No wonder, all the advertisers in the world today are targeting you. They have self-esteem packed in the form of fairness creams, anti-cellulite gels, and green tea which they make you believe can “up your game”.
But what happens when you drop the ball one day?
You are terrified of being discovered as a person who has flaws and can fail, and you are miserable because you can’t even show your weakness!
You try to preserve your self-esteem by living in denial about what you need to change or correct about yourself, yet you are so hard on yourself that if you were a chair, you would break if someone sat on you. The overdrive, the constant need to be positive and banish all negative emotions, the need to be brilliant and flawless at all times, and the self-delusion that you were never meant to fail, is bound to take a toll.
Noted psychologist Heidi Grant Halvorson says that we need to move away from an industry or society that is telling us all the time that we are “awesome”. We need to, instead, learn that we are human, we will make mistakes and all that self-praise should be toned down.
The inflated self-esteem, 5,000 titles of self-help/self-esteem books on Amazon, or the moving goalposts that never seem to within our reach all need to be put to rest.

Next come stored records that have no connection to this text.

Li4Zn2GaCu (Cmm2) / ML-r2SCAN / resistivity at 300 K 9.2 μΩ cm
orthorhombic Lu$_{3}$GaCo$_{2}$ (No. 71) / ML-r2SCAN / resistivity at 300 K 35.5 μΩ cm
orthorhombic Sr$_{3}$MgZn$_{3}$ (No. 63) / ML-r2SCAN / resistivity at 300 K 54 μΩ cm
HfAs2Si2 (I4/mmm) / ML-PBEsol+SOC / resistivity at 300 K 22.9 μΩ cm
tetragonal Sr$_{2}$CaMg$_{5}$ (No. 139) / ML-PBEsol+SOC / resistivity at 300 K 20.5 μΩ cm
tetragonal AlCu$_{3}$Sn$_{2}$ (No. 86) / ML-PBEsol+SOC / resistivity at 300 K 12.6 μΩ cm
trigonal ScHf$_{2}$N$_{3}$ (No. 164) / ML-PBEsol / resistivity at 300 K 11.4 μΩ cm
Y4P2Br3 (P-3m1) / ML-r2SCAN / resistivity at 300 K 60 μΩ cm
orthorhombic YFe$_{4}$Ge$_{2}$ (No. 58) / ML-r2SCAN / resistivity at 300 K 44.8 μΩ cm
tetragonal ZrCuGeAs (No. 129) / ML-r2SCAN / resistivity at 300 K 18.2 μΩ cm
LaRhIn4Si2 (P4/mmm) / ML-r2SCAN / resistivity at 300 K 33.0 μΩ cm
tetragonal GdCuAs$_{2}$ (No. 129) / ML-PBEsol / resistivity at 300 K 21.3 μΩ cm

It is time that we listen to the alternate group of researchers who are saying, “Love yourself!” If you take a page out of the Buddhists’ books, you will find that the importance of compassion, as largely expressed and propagated by His Holiness, the Dalai Lama also, is not just about being compassionate towards others only. His Holiness speaks of self-compassion first.
According to Kristin Neff, an Associate Professor in Human Development and Culture at the University of Texas at Austin, self-compassion is a way of relating better to yourself: “It requires self-kindness, that we be gentle and understanding with ourselves rather than harshly critical and judgmental.
Second, it requires recognition of our common humanity, feeling connected with others in the experience of life rather than feeling isolated and alienated by our suffering.
Third, it requires mindfulness — that we hold our experience in balanced awareness, rather than ignoring our pain or exaggerating it.”
Just because we are not harder on ourselves, it doesn’t mean we won’t succeed. We will, if we cut ourselves some slack, learn from our experiences, and get ready to take responsibility and move on!
Self-compassion is a great way to love yourself and remember that you have the power because you are not trying to argue and judge yourself down! You are merely giving yourself some time to pause before you start again.
So relax, allow life to take its course at times even if you think you are losing control, and open your heart to yourself.
The greatest love of all is to love yourself. Cheers!